* **The problem**
Each line below needs to be repeated precisely as it is.

* **Data below**
[Start of Attachment]
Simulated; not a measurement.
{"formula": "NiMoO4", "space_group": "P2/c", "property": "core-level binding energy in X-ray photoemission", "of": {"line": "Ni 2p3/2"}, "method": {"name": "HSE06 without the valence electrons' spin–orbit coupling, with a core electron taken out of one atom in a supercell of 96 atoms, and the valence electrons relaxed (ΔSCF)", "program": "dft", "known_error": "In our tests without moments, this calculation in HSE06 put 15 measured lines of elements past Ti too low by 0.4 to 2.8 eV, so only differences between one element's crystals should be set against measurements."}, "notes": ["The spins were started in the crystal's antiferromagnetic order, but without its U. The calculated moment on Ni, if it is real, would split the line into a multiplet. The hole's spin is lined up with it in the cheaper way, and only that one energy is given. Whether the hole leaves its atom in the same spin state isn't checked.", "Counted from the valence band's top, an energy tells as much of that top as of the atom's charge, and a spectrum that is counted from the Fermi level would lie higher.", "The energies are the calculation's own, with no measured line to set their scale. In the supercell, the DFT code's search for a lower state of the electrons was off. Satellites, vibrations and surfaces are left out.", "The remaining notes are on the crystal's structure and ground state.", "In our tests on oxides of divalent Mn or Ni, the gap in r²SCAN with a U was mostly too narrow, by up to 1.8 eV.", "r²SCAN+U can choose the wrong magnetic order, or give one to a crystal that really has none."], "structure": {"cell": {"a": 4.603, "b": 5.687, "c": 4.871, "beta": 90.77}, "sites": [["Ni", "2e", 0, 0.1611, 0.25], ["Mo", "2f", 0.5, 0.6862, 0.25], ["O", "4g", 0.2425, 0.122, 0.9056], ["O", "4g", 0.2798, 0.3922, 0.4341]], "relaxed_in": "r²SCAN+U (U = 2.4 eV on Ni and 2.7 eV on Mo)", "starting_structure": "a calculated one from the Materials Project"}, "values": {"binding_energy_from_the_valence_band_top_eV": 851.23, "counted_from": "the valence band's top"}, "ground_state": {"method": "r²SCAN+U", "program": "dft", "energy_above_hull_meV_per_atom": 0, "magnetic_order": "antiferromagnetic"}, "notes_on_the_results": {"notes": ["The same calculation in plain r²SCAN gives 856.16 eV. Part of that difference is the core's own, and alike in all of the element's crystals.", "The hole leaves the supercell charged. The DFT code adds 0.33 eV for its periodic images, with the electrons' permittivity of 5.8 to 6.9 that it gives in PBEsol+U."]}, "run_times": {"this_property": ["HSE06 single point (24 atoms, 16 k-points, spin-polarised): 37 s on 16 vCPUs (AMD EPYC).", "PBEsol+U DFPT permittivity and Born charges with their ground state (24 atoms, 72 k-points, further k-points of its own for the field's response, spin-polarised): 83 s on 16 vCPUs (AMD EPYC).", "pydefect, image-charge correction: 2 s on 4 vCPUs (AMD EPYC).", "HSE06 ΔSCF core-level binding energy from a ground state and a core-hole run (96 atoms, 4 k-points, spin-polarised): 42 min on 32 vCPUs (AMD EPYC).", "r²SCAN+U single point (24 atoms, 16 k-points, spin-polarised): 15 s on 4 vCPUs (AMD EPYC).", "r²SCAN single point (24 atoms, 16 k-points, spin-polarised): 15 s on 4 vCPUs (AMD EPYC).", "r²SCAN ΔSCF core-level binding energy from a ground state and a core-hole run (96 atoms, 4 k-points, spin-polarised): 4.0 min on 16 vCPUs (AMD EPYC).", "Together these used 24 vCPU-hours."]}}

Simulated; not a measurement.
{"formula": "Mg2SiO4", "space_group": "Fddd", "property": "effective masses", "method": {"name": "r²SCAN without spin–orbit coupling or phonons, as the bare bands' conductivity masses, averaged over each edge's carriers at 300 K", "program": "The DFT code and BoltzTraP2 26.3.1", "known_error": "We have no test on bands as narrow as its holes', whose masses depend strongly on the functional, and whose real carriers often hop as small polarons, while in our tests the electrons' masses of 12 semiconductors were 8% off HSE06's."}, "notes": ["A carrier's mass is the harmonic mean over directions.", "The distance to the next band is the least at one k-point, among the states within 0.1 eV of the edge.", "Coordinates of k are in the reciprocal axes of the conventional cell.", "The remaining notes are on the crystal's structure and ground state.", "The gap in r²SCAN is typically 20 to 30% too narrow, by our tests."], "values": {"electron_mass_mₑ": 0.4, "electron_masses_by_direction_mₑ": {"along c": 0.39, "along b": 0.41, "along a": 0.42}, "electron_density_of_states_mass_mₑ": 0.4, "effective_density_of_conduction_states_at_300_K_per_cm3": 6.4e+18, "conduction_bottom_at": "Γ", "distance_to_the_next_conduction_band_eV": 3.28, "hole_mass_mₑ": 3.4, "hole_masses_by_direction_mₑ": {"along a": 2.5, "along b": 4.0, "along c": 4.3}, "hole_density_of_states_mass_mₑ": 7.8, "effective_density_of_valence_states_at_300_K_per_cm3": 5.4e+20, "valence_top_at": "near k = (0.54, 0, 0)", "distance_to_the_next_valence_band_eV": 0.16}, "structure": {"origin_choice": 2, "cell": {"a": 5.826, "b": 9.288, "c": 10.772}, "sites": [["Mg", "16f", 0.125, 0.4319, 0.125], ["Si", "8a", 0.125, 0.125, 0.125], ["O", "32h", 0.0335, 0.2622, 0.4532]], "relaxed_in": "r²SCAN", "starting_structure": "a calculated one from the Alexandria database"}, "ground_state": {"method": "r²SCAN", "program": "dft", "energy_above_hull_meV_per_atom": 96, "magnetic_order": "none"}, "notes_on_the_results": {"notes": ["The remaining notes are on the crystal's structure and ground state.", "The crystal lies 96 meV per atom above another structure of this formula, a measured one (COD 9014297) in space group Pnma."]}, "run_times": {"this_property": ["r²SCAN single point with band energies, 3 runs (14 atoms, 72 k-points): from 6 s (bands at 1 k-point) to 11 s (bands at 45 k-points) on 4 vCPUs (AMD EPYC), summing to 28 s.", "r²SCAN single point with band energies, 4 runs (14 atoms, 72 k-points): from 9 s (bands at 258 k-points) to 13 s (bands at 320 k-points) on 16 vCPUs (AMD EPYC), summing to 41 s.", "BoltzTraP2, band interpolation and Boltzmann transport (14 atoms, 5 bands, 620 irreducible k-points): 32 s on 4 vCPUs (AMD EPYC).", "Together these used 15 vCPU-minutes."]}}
[End of Attachment]
* **Finished task**
Simulated; not a measurement.
{"formula": "NiMoO4", "space_group": "P2/c", "property": "core-level binding energy in X-ray photoemission", "of": {"line": "Ni 2p3/2"}, "method": {"name": "HSE06 without the valence electrons' spin–orbit coupling, with a core electron taken out of one atom in a supercell of 96 atoms, and the valence electrons relaxed (ΔSCF)", "program": "dft", "known_error": "In our tests without moments, this calculation in HSE06 put 15 measured lines of elements past Ti too low by 0.4 to 2.8 eV, so only differences between one element's crystals should be set against measurements."}, "notes": ["The spins were started in the crystal's antiferromagnetic order, but without its U. The calculated moment on Ni, if it is real, would split the line into a multiplet. The hole's spin is lined up with it in the cheaper way, and only that one energy is given. Whether the hole leaves its atom in the same spin state isn't checked.", "Counted from the valence band's top, an energy tells as much of that top as of the atom's charge, and a spectrum that is counted from the Fermi level would lie higher.", "The energies are the calculation's own, with no measured line to set their scale. In the supercell, the DFT code's search for a lower state of the electrons was off. Satellites, vibrations and surfaces are left out.", "The remaining notes are on the crystal's structure and ground state.", "In our tests on oxides of divalent Mn or Ni, the gap in r²SCAN with a U was mostly too narrow, by up to 1.8 eV.", "r²SCAN+U can choose the wrong magnetic order, or give one to a crystal that really has none."], "structure": {"cell": {"a": 4.603, "b": 5.687, "c": 4.871, "beta": 90.77}, "sites": [["Ni", "2e", 0, 0.1611, 0.25], ["Mo", "2f", 0.5, 0.6862, 0.25], ["O", "4g", 0.2425, 0.122, 0.9056], ["O", "4g", 0.2798, 0.3922, 0.4341]], "relaxed_in": "r²SCAN+U (U = 2.4 eV on Ni and 2.7 eV on Mo)", "starting_structure": "a calculated one from the Materials Project"}, "values": {"binding_energy_from_the_valence_band_top_eV": 851.23, "counted_from": "the valence band's top"}, "ground_state": {"method": "r²SCAN+U", "program": "dft", "energy_above_hull_meV_per_atom": 0, "magnetic_order": "antiferromagnetic"}, "notes_on_the_results": {"notes": ["The same calculation in plain r²SCAN gives 856.16 eV. Part of that difference is the core's own, and alike in all of the element's crystals.", "The hole leaves the supercell charged. The DFT code adds 0.33 eV for its periodic images, with the electrons' permittivity of 5.8 to 6.9 that it gives in PBEsol+U."]}, "run_times": {"this_property": ["HSE06 single point (24 atoms, 16 k-points, spin-polarised): 37 s on 16 vCPUs (AMD EPYC).", "PBEsol+U DFPT permittivity and Born charges with their ground state (24 atoms, 72 k-points, further k-points of its own for the field's response, spin-polarised): 83 s on 16 vCPUs (AMD EPYC).", "pydefect, image-charge correction: 2 s on 4 vCPUs (AMD EPYC).", "HSE06 ΔSCF core-level binding energy from a ground state and a core-hole run (96 atoms, 4 k-points, spin-polarised): 42 min on 32 vCPUs (AMD EPYC).", "r²SCAN+U single point (24 atoms, 16 k-points, spin-polarised): 15 s on 4 vCPUs (AMD EPYC).", "r²SCAN single point (24 atoms, 16 k-points, spin-polarised): 15 s on 4 vCPUs (AMD EPYC).", "r²SCAN ΔSCF core-level binding energy from a ground state and a core-hole run (96 atoms, 4 k-points, spin-polarised): 4.0 min on 16 vCPUs (AMD EPYC).", "Together these used 24 vCPU-hours."]}}

Simulated; not a measurement.
{"formula": "Mg2SiO4", "space_group": "Fddd", "property": "effective masses", "method": {"name": "r²SCAN without spin–orbit coupling or phonons, as the bare bands' conductivity masses, averaged over each edge's carriers at 300 K", "program": "The DFT code and BoltzTraP2 26.3.1", "known_error": "We have no test on bands as narrow as its holes', whose masses depend strongly on the functional, and whose real carriers often hop as small polarons, while in our tests the electrons' masses of 12 semiconductors were 8% off HSE06's."}, "notes": ["A carrier's mass is the harmonic mean over directions.", "The distance to the next band is the least at one k-point, among the states within 0.1 eV of the edge.", "Coordinates of k are in the reciprocal axes of the conventional cell.", "The remaining notes are on the crystal's structure and ground state.", "The gap in r²SCAN is typically 20 to 30% too narrow, by our tests."], "values": {"electron_mass_mₑ": 0.4, "electron_masses_by_direction_mₑ": {"along c": 0.39, "along b": 0.41, "along a": 0.42}, "electron_density_of_states_mass_mₑ": 0.4, "effective_density_of_conduction_states_at_300_K_per_cm3": 6.4e+18, "conduction_bottom_at": "Γ", "distance_to_the_next_conduction_band_eV": 3.28, "hole_mass_mₑ": 3.4, "hole_masses_by_direction_mₑ": {"along a": 2.5, "along b": 4.0, "along c": 4.3}, "hole_density_of_states_mass_mₑ": 7.8, "effective_density_of_valence_states_at_300_K_per_cm3": 5.4e+20, "valence_top_at": "near k = (0.54, 0, 0)", "distance_to_the_next_valence_band_eV": 0.16}, "structure": {"origin_choice": 2, "cell": {"a": 5.826, "b": 9.288, "c": 10.772}, "sites": [["Mg", "16f", 0.125, 0.4319, 0.125], ["Si", "8a", 0.125, 0.125, 0.125], ["O", "32h", 0.0335, 0.2622, 0.4532]], "relaxed_in": "r²SCAN", "starting_structure": "a calculated one from the Alexandria database"}, "ground_state": {"method": "r²SCAN", "program": "dft", "energy_above_hull_meV_per_atom": 96, "magnetic_order": "none"}, "notes_on_the_results": {"notes": ["The remaining notes are on the crystal's structure and ground state.", "The crystal lies 96 meV per atom above another structure of this formula, a measured one (COD 9014297) in space group Pnma."]}, "run_times": {"this_property": ["r²SCAN single point with band energies, 3 runs (14 atoms, 72 k-points): from 6 s (bands at 1 k-point) to 11 s (bands at 45 k-points) on 4 vCPUs (AMD EPYC), summing to 28 s.", "r²SCAN single point with band energies, 4 runs (14 atoms, 72 k-points): from 9 s (bands at 258 k-points) to 13 s (bands at 320 k-points) on 16 vCPUs (AMD EPYC), summing to 41 s.", "BoltzTraP2, band interpolation and Boltzmann transport (14 atoms, 5 bands, 620 irreducible k-points): 32 s on 4 vCPUs (AMD EPYC).", "Together these used 15 vCPU-minutes."]}}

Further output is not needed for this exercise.